On Tue, Jul 30, 2013 at 2:47 AM, Ciaran McCreesh
<[email protected]> wrote:
> On Mon, 29 Jul 2013 22:27:31 -0400
> Rich Freeman <[email protected]> wrote:
>> On Mon, Jul 29, 2013 at 10:07 PM, Ulrich Mueller <[email protected]>
>> wrote:
>> > Is the history from the v0.26.0 tag to the tip of the branch linear?
>> > If it contains merge commits, then git format-patch / git am isn't
>> > guaranteed to work.
>>
>> There are branches.  There is obviously /A/ linear path from the tag
>> to the head (it is in the log)
>
> The log doesn't give you a linear path.

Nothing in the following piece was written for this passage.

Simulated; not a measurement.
{"subject": "A step of wet etching: the Si–O bond of SiF₃–OSiH₃, attacked in water by HF with H₃PO₄, with 3 further water molecules", "context": "The cluster is a free molecule that stands for one site of SiO₂, with no lattice to hold it. The etchant is met in hot phosphoric acid with a fluoride. Clusters and etchants are crossed systematically, so this needn't be a workable etch, and one step's rate isn't a film's etch rate.", "cluster_smiles": "F[Si:1](F)(F)[O:2][SiH3]", "etchant_smiles": "[FH:3].OP(O)(O)=O", "numbered_atoms": "1 is the centre, 2 leaves it, and 3 or an atom like it attacks. Protons on N, O, S and halogens are free to move, so the names are of the starting forms.", "total_charge": 0, "method": {"search": "A learned potential (OrbMol-v2), with a correction for the solvent that we fitted to DFT, searched at random for the complexes, intermediates and saddles, with protons passing directly or by way of the other molecules. It kept only paths on which the named etchant breaks the named bond, though a water may bind the centre too, and which leave the cluster's other bonds whole. So an attack by another of the molecules, on another bond or on a capping group may be faster. Most of that search ran on a quicker network that we taught to copy the potential, which then refined the lowest. All structures are closed shells, so no path by way of radicals, or of the solid's own electrons and holes, was searched.", "structures_and_vibrations": "B3LYP-D4 in PySCF, in a C-PCM continuum of water with SMD's radii (but at least 2 Å for metals), then converged the lowest candidates, followed each saddle downhill to both its ends by relaxations in short steps, and gave the vibrations, by differences of its forces. Its basis is def2-SVP on H to F, and def2-TZVP on heavier atoms without the main groups' f functions, with diffuse functions on N, chalcogens and halogens. Every structure, vibration and energy here is from DFT or beyond. B3LYP-D4 can misjudge two unlike saddles by 30 kJ/mol against ωB97M-V, so one that it passed over may be lower in that method.", "energies": "Final energies are single points by PySCF, in the def2-TZVPD basis with density fitting, in SMD's continuum of water at 25 °C, with SMD18's radii for Br and I and at least 2 Å for each metal. Elements past Kr have def2's scalar-relativistic core potentials, and there is no other relativity, no spin–orbit coupling and no counterpoise correction. The second continuum is C-PCM, with 1.2 times the van der Waals radii (1.32 Å for H, and at least 2.4 Å for metals) and no surface tensions. The values in a vacuum are on the same structures. There most ions with two or more negative charges don't bind their last electrons, which only the basis holds in. CCSD(T) is a composite estimate of its basis limit in a vacuum, with ωB97M-V's solvation energy added: Hartree–Fock in quadruple zeta, MP2's correlation extrapolated from triple and quadruple zeta (both by PySCF), and Psi4's DLPNO-CCSD(T) less its local MP2 in triple zeta, with its normal cut-offs, but for a tight one on pairs and looser ones on triples. The bases are jun-cc-pV(n+d)Z for H, B to F and Al to Cl, cc-pwCVnZ for the d block, and aug-cc-pwCVnZ less its highest diffuse shell for the heavier p block, with core potentials from Cu on. The d block's outer cores and the heavier p block's d shells are correlated, and other cores are frozen. On 14 small reactions of ours, the local approximation was 0.014 eV (0.6% of their mean size) from canonical CCSD(T) on average, and at most 0.04 eV (3%), and bound every complex a little too weakly.", "charges_and_bond_orders": "Charges, Wiberg's bond orders (both in intrinsic atomic orbitals) and frontier levels are ωB97M-V's in SMD. Atoms are numbered by their lines in that point's own structure, and angles are in degrees.", "free_energies": "A free energy adds to each method's energy the zero-point and thermal terms of a rigid rotor and harmonic oscillator, with Grimme's free-rotor entropy for soft modes, at 1 mol/L. Each state is the lowest arrangement that was found for it, with no symmetry number or entropy of conformers, so values are for one bond. Changes of conformer and of hydrogen bonds, the moves of protons away from an intermediate's centre or within the reactants' and products' complexes, and a metal's uptake of water are all taken to be fast.", "barriers_and_rates": "The barrier is the largest rise in free energy along the path, from the separate reactants, their complex, or any intermediate that is reached before that rise's top. B3LYP-D4, with estimated thermal terms, judges which minima off the path are so reached, and in a few cases in 1,000 a near tie there changes the barrier by 10 to 40 kJ/mol. Rates are Eyring's, with no tunnelling or recrossing. The continuum is that of pure water at 25 °C at every temperature, which is a rough stand-in for a hot or concentrated bath, and its own entropy is counted in the energy. Bringing molecules together costs a gas's entropy here, so a barrier from the separate reactants probably grows too fast with temperature, by roughly 15 kJ/mol in 100 K, and these rates give no reliable activation energy."}, "known_errors": "These calculations missed their check against measurements, in every method. On 31 measured rates of molecules in water, ωB97M-V's barriers are 14 kJ/mol (18%) off on average, which is over a hundredfold in rate. It orders 50 of 53 clearly different pairs of molecules' rates rightly, but its differences are about as far off as the measured ones are large. Against 19 etch rates of Si, Ge and their compounds, each taken as one site's barrier, it's 29 kJ/mol (31%) off, and orders only 16 of 21 clear pairs rightly, so it doesn't predict selectivities. Its 22 activation energies are 30 kJ/mol (51%) too low on average. No molecule tested an oxidation, fluoride's attack on Si, or any bond of Si or Ge but Si–O, and nothing tested HfO₂, ZrO₂, a low-k film or any III–V compound but AlN. For Si–O bonds, ωB97M-V's barriers are 13 kJ/mol (19%) too high on average for four methylsiloxanes with H₃O⁺ and OH⁻, but 31 (31%) too low against six etch rates of silica. In our own tests, three new searches in place of the one, with a slightly earlier way of choosing the path, moved 102 barriers by 4 kJ/mol (6%) on average, 13 of them by over 10, and by at most 26. Converging and vibrating the structures again in a triple-zeta basis on every atom moved 21 smaller cases' barriers by 1.2 kJ/mol (1.4%) on average, and by at most 4. The forces leave out the grid's response. Adding it, on a finer grid, moved 34 structures' free energies by 0.3 kJ/mol on average (0.4% of a typical barrier), and by at most 3.", "separate_reactants": {"about": "The zero of every level is the cluster alone at 1 mol/L, and the etchant together with its waters at 1 mol/L, each in the continuum. That leaves out the coming together of HF and H₃PO₄ from a dilute bath, whose free energy is +3 kJ/mol by ωB97M-V at 1 mol/L, from three waters round each.", "cluster": {"centre": "Si2", "centre's_charge": 2.16, "centre's_neighbours": [{"atoms": "Si2–O5", "group": "O(Si), which leaves", "length_ang": 1.569, "bond_order": 0.81, "charge": -1.02, "hydrogen_bonds_accepted": 0}, {"atoms": "Si2–F1", "group": "F", "length_ang": 1.585, "bond_order": 0.66, "charge": -0.57, "hydrogen_bonds_accepted": 0, "angle_from_the_leaving_atom": 112}, {"atoms": "Si2–F3", "group": "F", "length_ang": 1.586, "bond_order": 0.66, "charge": -0.57, "hydrogen_bonds_accepted": 0, "angle_from_the_leaving_atom": 112}, {"atoms": "Si2–F4", "group": "F", "length_ang": 1.586, "bond_order": 0.66, "charge": -0.57, "hydrogen_bonds_accepted": 0, "angle_from_the_leaving_atom": 112}], "highest_filled_eV": -11.712, "lowest_empty_eV": 0.612}, "etchant_with_its_waters": {"molecules": "H₃PO₄ + HF + 3 H₂O", "highest_filled_eV": -11.449}}, "mechanism": "associative: the centre takes a new group, and the bond breaks afterwards", "lowest_path_found": [{"point": "the reactants' complex", "molecules": "Si₂H₃OF₃ + H₂PO₄⁻ + HF + H₃O⁺ + 2 H₂O", "free_energy_at_25_C_kJ_per_mol": {"ωB97M-V": 35.8, "PBE0-D3(BJ)": 37.5, "r²SCAN-D4": 31.3, "LC-ωPBE-D3(BJ)": 37.3, "ωB97M-V in C-PCM": 48.9}, "energy_without_thermal_terms_by_ωB97M-V_kJ_per_mol": -23.8, "centre": "Si2", "centre's_charge": 2.1, "centre's_neighbours": [{"atoms": "Si2–O5", "group": "O(Si), which leaves", "length_ang": 1.585, "bond_order": 0.79, "charge": -1.01, "hydrogen_bonds_accepted": 0}, {"atoms": "Si2–F1", "group": "F", "length_ang": 1.587, "bond_order": 0.65, "charge": -0.57, "hydrogen_bonds_accepted": 0, "angle_from_the_leaving_atom": 116}, {"atoms": "Si2–F3", "group": "F", "length_ang": 1.587, "bond_order": 0.65, "charge": -0.57, "hydrogen_bonds_accepted": 0, "angle_from_the_leaving_atom": 117}, {"atoms": "Si2–F4", "group": "F", "length_ang": 1.602, "bond_order": 0.63, "charge": -0.58, "hydrogen_bonds_accepted": 0, "angle_from_the_leaving_atom": 106}]}, {"point": "saddle 1", "what": "Between the two ends of its descents, Si2–F7 forms and H22 moves from F7 to O11.", "unstable_mode_per_cm": "107i", "that_mode_mostly_changes": ["F7–H22", "O11–H22", "Si2–F7"], "free_energy_at_25_C_kJ_per_mol": {"ωB97M-V": 37.3, "PBE0-D3(BJ)": 37.5, "r²SCAN-D4": 25.8, "LC-ωPBE-D3(BJ)": 38.0, "ωB97M-V in C-PCM": 50.6}, "energy_without_thermal_terms_by_ωB97M-V_kJ_per_mol": -11.2, "centre": "Si2", "centre's_charge": 2.11, "centre's_neighbours": [{"atoms": "Si2–O5", "group": "O(Si), which leaves", "length_ang": 1.58, "bond_order": 0.8, "charge": -1.01, "hydrogen_bonds_accepted": 0}, {"atoms": "Si2–F1", "group": "F", "length_ang": 1.583, "bond_order": 0.66, "charge": -0.56, "hydrogen_bonds_accepted": 0, "angle_from_the_leaving_atom": 115}, {"atoms": "Si2–F3", "group": "F", "length_ang": 1.589, "bond_order": 0.65, "charge": -0.56, "hydrogen_bonds_accepted": 0, "angle_from_the_leaving_atom": 114}, {"atoms": "Si2–F4", "group": "F", "length_ang": 1.594, "bond_order": 0.65, "charge": -0.57, "hydrogen_bonds_accepted": 0, "angle_from_the_leaving_atom": 108}, {"atoms": "Si2–F7", "group": "F", "length_ang": 2.749, "bond_order": 0.06, "charge": -0.59, "hydrogen_bonds_accepted": 2, "angle_from_the_leaving_atom": 76}], "other_changing_bonds": [{"atoms": "F7–H22", "length_ang": 1.166, "bond_order": 0.37}, {"atoms": "O11–H22", "length_ang": 1.178, "bond_order": 0.45}]}, {"point": "intermediate 1", "what": "an adduct", "molecules": "Si₂H₃OF₄⁻ + H₃PO₄ + H₃O⁺ + 2 H₂O", "free_energy_at_25_C_kJ_per_mol": {"ωB97M-V": 4.2, "PBE0-D3(BJ)": 6.2, "r²SCAN-D4": -1.0, "LC-ωPBE-D3(BJ)": 5.5, "ωB97M-V in C-PCM": 16.6}, "energy_without_thermal_terms_by_ωB97M-V_kJ_per_mol": -62.8, "centre": "Si2", "centre's_charge": 2.05, "centre's_neighbours": [{"atoms": "Si2–O5", "group": "O(Si), which leaves", "length_ang": 1.664, "bond_order": 0.67, "charge": -1.0, "hydrogen_bonds_accepted": 1}, {"atoms": "Si2–F1", "group": "F", "length_ang": 1.639, "bond_order": 0.59, "charge": -0.58, "hydrogen_bonds_accepted": 1, "angle_from_the_leaving_atom": 120}, {"atoms": "Si2–F3", "group": "F", "length_ang": 1.626, "bond_order": 0.61, "charge": -0.59, "hydrogen_bonds_accepted": 0, "angle_from_the_leaving_atom": 121}, {"atoms": "Si2–F4", "group": "F", "length_ang": 1.712, "bond_order": 0.49, "charge": -0.59, "hydrogen_bonds_accepted": 1, "angle_from_the_leaving_atom": 90}, {"atoms": "Si2–F7", "group": "F", "length_ang": 1.684, "bond_order": 0.53, "charge": -0.62, "hydrogen_bonds_accepted": 0, "angle_from_the_leaving_atom": 92}]}, {"point": "saddle 2", "what": "Between the two ends of its descents, Si2–O15 forms.", "unstable_mode_per_cm": "56i", "that_mode_mostly_changes": ["Si2–O15"], "free_energy_at_25_C_kJ_per_mol": {"ωB97M-V": 31.4, "PBE0-D3(BJ)": 40.2, "r²SCAN-D4": 28.4, "LC-ωPBE-D3(BJ)": 35.7, "ωB97M-V in C-PCM": 46.5}, "energy_without_thermal_terms_by_ωB97M-V_kJ_per_mol": -43.2, "centre": "Si2", "centre's_charge": 2.03, "centre's_neighbours": [{"atoms": "Si2–O5", "group": "O(Si), which leaves", "length_ang": 1.698, "bond_order": 0.61, "charge": -0.98, "hydrogen_bonds_accepted": 1}, {"atoms": "Si2–F1", "group": "F", "length_ang": 1.681, "bond_order": 0.53, "charge": -0.62, "hydrogen_bonds_accepted": 0, "angle_from_the_leaving_atom": 90}, {"atoms": "Si2–F3", "group": "F", "length_ang": 1.646, "bond_order": 0.59, "charge": -0.6, "hydrogen_bonds_accepted": 0, "angle_from_the_leaving_atom": 148}, {"atoms": "Si2–F4", "group": "F", "length_ang": 1.628, "bond_order": 0.59, "charge": -0.6,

Use --decorate --graph to
> avoid the illusion.

Understood.  I think we're just quipping over the definition of
"linear path" though.

If having a linear path from A to B means that these nodes are
connected and there is exactly one way to traverse the graph from A to
B then there is not a linear path.  If having a linear path from A to
B means that these nodes are connected, and thus there is at least one
way to traverse the graph from A to B without revisiting any nodes,
then there is a linear path.

Using the latter definition, a linear path exists if one node shows up
in a git log started from the other.  Using the former definition, you
need to use --decorate --graph as you suggest.